Connected Academics task force convenes to draft proposal for Doctoral Program in Public Humanities

Posted in News Story

Throughout the semester, Professor Ricardo Ortiz will lead a task force of Georgetown humanities faculty and graduate students as they develop a proposal for a doctoral program in the Public Humanities.

The Task Force

JOHN HIRSCH


RICARDO ORTIZ

Ricardo Ortiz is Chair of the English Department at Georgetown University and Interim Faculty Leader of the Connected Academics Project at Georgetown for AY 2016-17. Prof. Ortiz specializes in US Latinx Literary and Cultural Studies, and has also worked in the fields of American Studies, Latin American Studies, Comparative Literature, Queer Studies and Critical Theory.

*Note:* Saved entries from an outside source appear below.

C 2.834 5.863 12.692
C 0.407 6.391 12.735
C -6.55 9.39 12.749
C -8.978 9.918 12.702
C -7.602 10.361 12.715
C -4.85 11.241 12.744
C -7.28 11.77 12.699
C -5.904 12.212 12.705
C -5.579 13.623 12.691
C -4.203 14.066 12.718
C -3.718 5.069 12.77
C -0.968 5.949 12.752
C -3.393 6.478 12.787
C -2.019 6.92 12.785
C -5.821 7.008 12.792
C -4.446 7.45 12.791
C 0.732 7.801 12.75
C -6.874 7.98 12.77
C -1.696 8.33 12.798
C -0.321 8.773 12.781
C -4.122 8.86 12.785
C -2.748 9.301 12.797
C -5.174 9.832 12.759
C 0.004 10.184 12.786
C -2.423 10.713 12.791
C -1.047 11.156 12.802
C -3.477 11.685 12.772
C -3.152 13.094 12.757
Si 1.61 0.403 21.149
Si -3.484 5.94 21.14
Si 1.618 5.941 21.148
Si -6.041 7.802 21.147
Si -0.936 7.794 21.146
Si -3.486 11.508 21.144
Si -6.033 13.36 21.148
Si -0.93 2.228 21.15
Ni -4.371 3.76 21.152
Ni 0.728 3.76 21.153
Ni -1.821 4.416 21.158
Ni 3.283 4.427 21.164
Ni -9.469 9.33 21.152
Ni -4.377 9.325 21.151
Ni -6.924 9.986 21.155
Ni -1.825 9.98 21.154

A periodic cell (C85Ni65Si65), relaxed in r2SCAN+rVV10 with the first 58 atoms held:
215
Lattice="5.0979 5.5565 0 -10.1958 11.1131 0 0.3987 -1.5391 21.9629" pbc="T T T"
C 0.135 -0.316 16.065
C -0.919 0.656 16.063
C 1.834 1.535 16.065
C -0.594 2.065 16.065
C 0.781 2.507 16.068
C -3.021 2.595 16.069
C -1.647 3.036 16.068
C 3.533 3.387 16.069
C 1.106 3.917 16.067
C -1.322 4.446 16.077
C 2.48 4.359 16.07
C 0.053 4.889 16.073
C -3.749 4.976 16.093
C -2.375 5.417 16.093
C 2.805 5.77 16.07
C -4.802 5.947 16.101
C 0.378 6.3 16.075
C 1.752 6.742 16.068
C -2.049 6.828 16.102
C -0.675 7.27 16.094
C -4.477 7.357 16.11
C -3.103 7.799 16.105
C -6.905 7.886 16.104
C -5.531 8.328 16.111
C -0.35 8.68 16.095
C -7.959 8.858 16.09
C 1.024 9.122 16.084
C -2.778 9.209 16.11
C -5.206 9.739 16.106
C -1.403 9.651 16.106
C -3.831 10.181 16.111
C -7.634 10.268 16.077
C -6.26 10.71 16.086
C -1.078 11.061 16.106
C -8.687 11.239 16.065
C -3.506 11.59 16.111
C -2.132 12.033 16.112
C -5.935 12.12 16.08
C -4.56 12.562 16.097
C -6.988 13.09 16.068
C -4.235 13.972 16.084
C -5.289 14.943 16.072
Si -0.189 -0.457 19.531
Si -2.741 3.088 19.543
Si 2.358 3.109 19.535
Si -5.304 5.098 19.546
Si -0.199 5.089 19.543
Si -2.754 8.647 19.548
Si -7.851 8.66 19.534
Si -5.306 10.656 19.54
Ni 0.627 1.664 19.604
Ni -1.927 6.532 19.612
Ni 3.173 6.527 19.611
Ni -4.482 7.213 19.619
Ni 0.625 7.204 19.621
Ni -7.029 12.102 19.615
Ni -1.935 12.096 19.614
Ni -4.481 12.772 19.607
Si -3.162 4.697 0.846
Si -5.727 6.566 0.837
Si -3.172 10.26 0.841
Si -5.729 12.134 0.84
Si -0.612 1.01 0.858
Ni -2.296 2.51 0.88
Ni 0.253 3.205 0.887
Si 1.932 4.715 0.853
Si -0.616 6.556 0.851
Ni -7.407 8.076 0.875
Ni -2.299 8.065 0.868
Ni 0.253 8.75 0.878
Ni -4.855 8.757 0.869
Si -8.275 10.278 0.851
Ni -7.404 13.636 0.882
Ni -4.852 14.325 0.881
Si 1.201 1.942 2.545
Si -1.344 3.786 2.535
Ni -4.764 5.289 2.507
Ni 0.34 5.292 2.536
Ni -2.213 5.968 2.521
Ni 2.892 5.98 2.535
Si -3.904 7.465 2.499
Si 1.206 7.474 2.524
Si -1.354 9.344 2.513
Si -6.465 9.365 2.511
Ni -9.859 10.867 2.545
Ni -4.772 10.862 2.503
Ni -7.316 11.547 2.53
Ni -2.22 11.533 2.517
Si -3.906 13.044 2.521
Si -6.452 14.913 2.533
Ni -4.862 8.754 4.134
Si -3.185 10.242 4.149
Si -0.62 1.021 4.209
Ni -2.298 2.521 4.195
Ni 0.255 3.204 4.212
Si -3.173 4.705 4.185
Si 1.947 4.717 4.212
Si -5.715 6.57 4.165
Si -0.623 6.565 4.186
Ni -7.406 8.088 4.164
Ni -2.32 8.061 4.158
Ni 0.247 8.752 4.162
Si -8.259 10.286 4.211
Si -5.715 12.14 4.179
Ni -7.396 13.647 4.208
Ni -4.851 14.331 4.175
Ni -4.779 5.288 5.832
Ni 0.339 5.292 5.833
Ni -2.236 5.979 5.833
Si -3.94 7.485 5.845
Si -1.361 9.33 5.815
Si -6.418 9.365 5.819
Ni -9.875 10.87 5.849
Ni -4.763 10.87 5.823
Ni -2.241 11.534 5.761
Si 1.226 1.956 5.904
Si -1.365 3.794 5.887
Si 3.785 3.767 5.907
Ni 2.88 5.989 5.887
Si 1.216 7.508 5.857
Ni -7.287 11.562 5.875
Si -3.91 13.07 5.862
Si -5.863 6.52 7.435
Ni -7.419 8.146 7.419
Ni -2.34 8.061 7.437
Si -3.159 10.223 7.409
Si -0.646 1.049 7.541
Si 1.922 4.69 7.543
Si -0.613 6.592 7.455
Ni -4.894 8.709 7.515
Ni 0.227 8.787 7.458
Si -8.281 10.271 7.485
Ni 2.853 2.522 7.588
Ni -2.333 2.594 7.589
Ni 0.24 3.2 7.551
Si -3.206 4.787 7.579
Si -5.621 12.078 7.585
Ni -4.811 14.292 7.57
Ni -4.944 5.289 9.019
Ni 0.356 5.331 9.028
Ni 2.853 6.045 9.044
Ni -7.314 11.529 9.038
Ni 0.385 -0.213 9.051
Si -1.396 3.97 9.143
Ni -2.123 6.165 9.111
Si 1.187 1.889 9.171
Si 3.709 4.004 9.196
Si 1.093 7.469 9.208
Ni -4.539 10.768 9.183
Si -3.538 12.895 9.25
Si -3.958 7.367 9.259
Si -6.575 9.503 9.336
Si -1.096 8.52 9.411
Ni -6.386 7.296 9.582
Si -2.141 10.741 9.551
C -4.882 8.861 9.675
Ni -5.659 13.151 9.656
C 0.072 -0.38 12.683
C 0.396 1.03 12.685
C 1.771 1.472 12.691
C -0.656 2.002 12.686
C 2.095 2.883 12.682
C 3.469 3.326 12.678
C -0.332 3.411 12.695
C -2.76 3.941 12.723
C 1.042 3.854 12.686
C -1.385 4.383 12.714
C 3.795 4.735 12.681
C -3.812 4.912 12.747
C 1.366 5.264 12.689
C 2.742 5.706 12.683
C -1.06 5.792 12.727
C 0.314 6.235 12.714
C 3.067 7.116 12.689
C 0.639 7.644 12.73
C 2.014 8.087 12.712
C -9.07 9.762 12.701
C -7.696 10.205 12.721
C -7.373 11.614 12.705
C -5.997 12.054 12.705
C -5.672 13.466 12.679
C -4.295 13.909 12.711
C -3.488 6.322 12.762
C -2.112 6.763 12.753
C -5.914 6.851 12.778
C -4.539 7.294 12.783
C -6.967 7.823 12.764
C -1.789 8.174 12.771
C -0.413 8.616 12.76
C -4.215 8.703 12.789
C -2.842 9.144 12.787
C -6.642 9.234 12.757
C -5.268 9.675 12.775
C -0.089 10.026 12.766
C -2.517 10.555 12.782
C -1.141 10.997 12.784
C -4.944 11.084 12.752
C -3.57 11.528 12.768
C -3.245 12.936 12.752
Si -0.927 2.232 21.149
Si -3.484 5.943 21.144
Si -6.042 7.804 21.147
Si -0.934 7.796 21.147
Si -3.491 11.513 21.148
Si 1.609 0.404 21.151
Ni -4.37 3.762 21.157
Ni 0.731 3.762 21.16
Ni -1.819 4.418 21.158
Ni 3.286 4.427 21.157
Si 1.619 5.943 21.15
Ni -9.47 9.331 21.161
Ni -4.379 9.328 21.158
Ni -6.926 9.988 21.152
Ni -1.828 9.982 21.154
Si -6.031 13.358 21.152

He has also served as Director of Graduate Studies for Georgetown’s English MA Program from 2008 to 2014, as well as on a variety of boards and committees for the Modern Language Association and the American Studies Association over the past decade.


MICHAEŁ POŁCZYŃSKI

Michael Połczyński defended his Doctoral thesis on Early Modern East European/Ottoman frontiers at Georgetown University in 2016. Michael is leading efforts to create a digital gazetteer of Ottoman places, and is working on several publications on digital tools and methods for historians as well as a critical edition of the 1558 Risâle-i Tatar-i Leh that was prepared by Polish-Lithuanian Muslims for Süleymân the Lawgiver. 


Robynn Stilwell

 

Robynn Stilwell (Performing Arts, Film & Media Studies) is a musicologist whose research interests center on music and media. Publications include essays on Beethoven and cinematic violence, musical form in Jane Austen, rockabilly and “white trash”, figure skating, French film musicals, psychoanalytic film theory and music, and the boundaries between sound and music in the cinematic soundscape. Her current project is a historical and analytical study of audiovisual modality in television.


HENRY SCHWARZ


ERIKA SEAMON

Erika B. Seamon, Ph.D. is the Director of the American Studies Program at Georgetown University, and an Associate Teaching Professor.  She received The Faculty Excellence Award for Georgetown College in 2015, awarded by the College Academic Council to one professor based upon student nominations.  As a student-centered professor, and a Doyle Faculty Fellow, Dr. Seamon continually develops new pedagogical approaches for bringing students of diverse perspectives together to engage with the colliding narratives of our nation’s past and present.  Her research interests explore the intersections of American culture, religion, and gender.  In her book, Interfaith Marriage in America, Dr. Seamon thinks critically about how the slow disintegration of cultural barriers to intermarriage destabilized national and transnational religious traditions and narratives, at different historical moments.  Prior to joining the Georgetown community, Dr. Seamon was a partner at Kuczmarski Innovation and taught at the University of Chicago.


Justin Quam

Justin Quam is a Ph.D student in the Department of German at Georgetown University. He received his BA in Political Science from Yale University in 2010; since graduation, he has taught English in Austria and worked at the German International School in Portland, Oregon. His interest in language learning stems from the twelve summers he spent teaching German at Waldsee, an immersion language program in northern Minnesota. Justin’s primary interests include second language acquisition, systemic functional linguistics, and foreign language curriculum development.